Efficient Exploratory Data Analysis with Spatio-temporal Aggregation over Polygonal Regions
University of New Brunswick
Statistical analysis is at the heart of data science work-flows. With the rapid rise in spatio-temporal data volume, and popularity of Web and mobile mapping applications, exploratory data analysis with spatio-temporal data is becoming important. Such exploratory analysis often involves the user selecting an arbitrary polygon region to perform a statistical computation on the selected region. Existing approaches for spatio-temporal data aggregation support rectangular query regions only, and not arbitrary polygons.

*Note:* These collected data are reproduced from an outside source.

Rough figures, taken from calculations and perturbed at random

Calculations on substitutional Ge on the Y site next to an O vacancy in cubic Y₂O₃ with approximate HSE06 yield a transition level below conduction band (+3/+1) of 3.06 eV.
Calculations on C on O's site next to Ca on Al's site in alpha-Al2O3 (R-3c) with approximate HSE06 (remark: the host may rearrange around C_O–Ca_Al(+2)) yield a transition level below conduction band (+2/+1) of 5.6 eV.
Calculations on substitutional N on the C site next to Si on the C site in 4H-SiC with approximate HSE06 (remark: at or just beyond a band edge in HSE06) yield a transition level below conduction band (+2/+1) of 2.35 eV.
Calculations on substitutional F on the O site next to substitutional N on the O site in HfO₂ (Pca2₁) with approximate HSE06 yield a transition level below conduction band (+2/+1) of 4.72 eV.
With approximate HSE06, we obtain for substitutional Cl on the S site next to substitutional Cl on the S site in 2H-MoS₂ (remark: Cl_S–Cl_S(+2) has its parts in two layers) a transition level below conduction band (+2/+1) of 1.36 eV.
Calculations on substitutional Ta on the W site next to a W vacancy in 2H-WS₂ with approximate HSE06 (remark: Ta_W–v_W(-3) may not be converged) yield a transition level below conduction band (-2/-3) of 0 eV.
With approximate HSE06, we obtain for Li on Ga's site next to Li on Ga's site in wurtzite GaN (P63mc) (remark: the host may rearrange around Li_Ga–Li_Ga(0); the host may rearrange around Li_Ga–Li_Ga(-1)) a transition level below conduction band (0/-1) of 2.19 eV.
With approximate HSE06, we obtain for B on Be's site next to a vacancy of Be in wurtzite BeO (P63mc) a transition level below conduction band (+2/+1) of 8.87 eV.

Estimates for ideal, clean interfaces

P63/mmc Er(10-11) on P42/nmc ZrO2(101) was studied in estimated r2SCAN+rVV10 (remark: this method failed a lab check: work of separation), where its separation work equals 2.3 J/m^2.
Sb(0001)/Fe(110) was studied in estimated r2SCAN+rVV10, where its separation work equals 1.8 J/m^2.
KNdS$_{2}$(0001)/Sr$_{2}$NI(0001) was studied in estimated r2SCAN+rVV10, where its separation work equals 0.3 J/m^2.
YGe$_{3}$(010)/AlB2-type YSi$_{2}$(10-10) was studied in estimated r2SCAN+rVV10, where its separation work equals 2.2 J/m^2.
Within estimated r2SCAN+rVV10, CuS$_{2}$(100)/Ni$_{3}$Sn$_{4}$(001) is found to have a separation work of 1.2 J/m^2.
Fm-3m AcH2(110) on P42/nmc HfO2(001) was studied in estimated r2SCAN+rVV10 (remark: this method failed a lab check: work of separation), where its separation work equals 1.2 J/m^2.
Cs$_{2}$PtC$_{2}$(10-10)/SiO$_{2}$(101) [P4$_{1}$2$_{1}$2] was studied in estimated r2SCAN+rVV10, where its separation work equals 1 J/m^2.
HoTl(111)/PdTe$_{2}$(0001) was studied in estimated r2SCAN+rVV10, where its separation work equals 2.1 J/m^2.
Within estimated r2SCAN+rVV10, IrSb$_{3}$(110)/c-BN(110) is found to have a separation work of 0.9 J/m^2.
P63/mmc Hf(10-10) on Fm-3m NdSb(100) was studied in estimated r2SCAN+rVV10, where its separation work equals 2 J/m^2.
Within estimated r2SCAN+rVV10, Ni(100)/SrMg(100) is found to have a separation work of 2.8 J/m^2.
Bi$_{3}$Se$_{4}$(0001)/Nb$_{3}$B$_{4}$(101) was studied in estimated r2SCAN+rVV10, where its separation work equals 2.4 J/m^2.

Surrogate-model predictions

HfN(100)/BaHCl(001) stack by ML-r2SCAN+rVV10 (remark: this method failed a lab check: work of separation) => work of separation 0.7 J/m^2
Sc5Ge3(10-10)/Na2S(110) stack by ML-r2SCAN+rVV10 (remark: this method failed a lab check: work of separation) => work of separation 1.2 J/m^2
In(110)/SnO2(100) stack by ML-r2SCAN+rVV10 (remark: this method failed a lab check: work of separation) => work of separation 1 J/m^2
Y2C(0001)/TaB(001) stack by ML-r2SCAN+rVV10 => work of separation 2.7 J/m^2
PtTe(0001)/Ir(110) stack by ML-r2SCAN+rVV10 => work of separation 2.4 J/m^2
CuSe2(101)/LiF(100) stack by ML-r2SCAN+rVV10 (remark: this method failed a lab check: work of separation) => work of separation 0.2 J/m^2
R-3c Ti2O3(0001) on Fd-3m Ge(111) by ML-r2SCAN+rVV10 (remark: this method failed a lab check: work of separation) => work of separation 1.3 J/m^2
Im-3m W(110) on Fm-3m BaO(100) by ML-r2SCAN+rVV10 (remark: this method failed a lab check: work of separation) => work of separation 1.2 J/m^2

None of the values below was calculated or measured; each is a machine-learned estimate of what the named method would yield. Some random noise has been added.

Question: For W(110) on SrO-ended cubic perovskite-type SrTiO3(001) with F at a dose of 4.9e14 cm^-2 between them (remark: this method failed a lab check: a work of adhesion's change between two substrates), what is the relaxed work of separation in estimated r2SCAN+rVV10? Answer: 1.4 J/m2.
Turning to the Bi(0001)/Mo-ended rhombohedral MoB2-type MoB2(0001) interface with 1.00 ML of F (remark: not checked against measurements), the estimated r2SCAN interfacial work of separation (both surfaces relaxed, impurity retained by the one that binds it more strongly) amounts to about 0.70 J/m2.
If you need the relaxed interfacial work of separation for Ni(111) in contact with PtCoO2(01-12) (delafossite structure) across an interface containing N at a dose of 8.7e14 cm^-2 (remark: not checked against measurements), estimated r2SCAN gives 1.5 J/m2.
The estimated r2SCAN impurity-modified work of separation for the Na(110)-on-fluorite-type SrF2(111) interface carrying S at a dose of 1.3e15 cm^-2 (remark: not checked against measurements) is 0.5 J/m2.
We report the estimated r2SCAN+rVV10 interfacial work of separation (both surfaces relaxed, impurity retained by the one that binds it more strongly) for Pd(001)/ZrO2(-111) (baddeleyite structure) with 1.4e15 atoms/cm² of B between film and substrate (remark: this method failed a lab check: a work of adhesion's change between two substrates) as 1.5 J/m2.
When the NiAl(110)/FeB-type TiB(101) junction incorporating H at an areal density of 10.1 nm^-2 (remark: not checked against measurements) is treated with estimated r2SCAN, the work of separation (relaxed, with the impurity staying on whichever surface gives the lower energy) is 1.1 J/m2.
For an overlayer of CuAu(101) on CrB-type TaB(111) with C at 0.88 monolayer coverage at the buried interface (remark: this method has passed no lab check, and failed one on pairs that react), we find the estimated r2SCAN+rVV10 work of separation (relaxed, with the impurity staying on whichever surface gives the lower energy) to be about 1.6 J/m².
For Au(111) on C49-type TiSi2(001) with Ti at a dose of 5.1e14 cm^-2 where the two meet (remark: this method has passed no lab check, and failed one on pairs that react), the interfacial work of separation at the estimated r2SCAN+rVV10 level of theory is 2.84 J/m².
Estimates for ideal, clean interfaces

Formula & Theory & Remark & Work of separation [J/m²] \\
\hline
film of LaMg(100) [Pm-3m] on NaI(100) [Fm-3m] & ML-estimated r2SCAN+rVV10 & this method failed a lab check: work of separation & 0.4 \\
film of WO3(001) [P4/nmm] on SrTiO3(100) [Pm-3m] & ML-estimated r2SCAN+rVV10 & - & 0.5 \\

Surrogate-model predictions

According to surrogate HSE06, Cl at a site normally held by C paired with Zn occupying one C site at nearest-neighbour distance in 4H-SiC (P63mc) (remark: shallow levels aren't counted) has a 0/-1 thermodynamic level (from VBM) of 2.74 eV.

A recently proposed system called GeoBlocks supports polygonal queries, but GeoBlocks was designed for spatial data, not spatio-temporal data. Another aspect of exploratory data analysis is that the users often repeatedly perform similar statistical analyses over the same selected query region. Although the reuse of already computed answers can improve the response time, existing approaches do not support this reuse for statistical analysis. A recently proposed system called Data Canopy supports statistics synthesis by reusing basic aggregates, but Data Canopy does not support spatial or spatio-temporal analysis. To address the mentioned challenges, we introduce ScanCube, an exploratory statistical analysis system over any arbitrary polygonal query region for any time interval. ScanCube also supports statistics synthesis by reusing a small set of basic aggregates that are computed and stored a priori. We introduce two new techniques, ScanX1 and ScanX2, for providing a grid-based polygonal approximation, which offers distance-based bounded error. Experimental evaluation suggests that ScanCube significantly outperforms GeoBlocks and other existing approaches.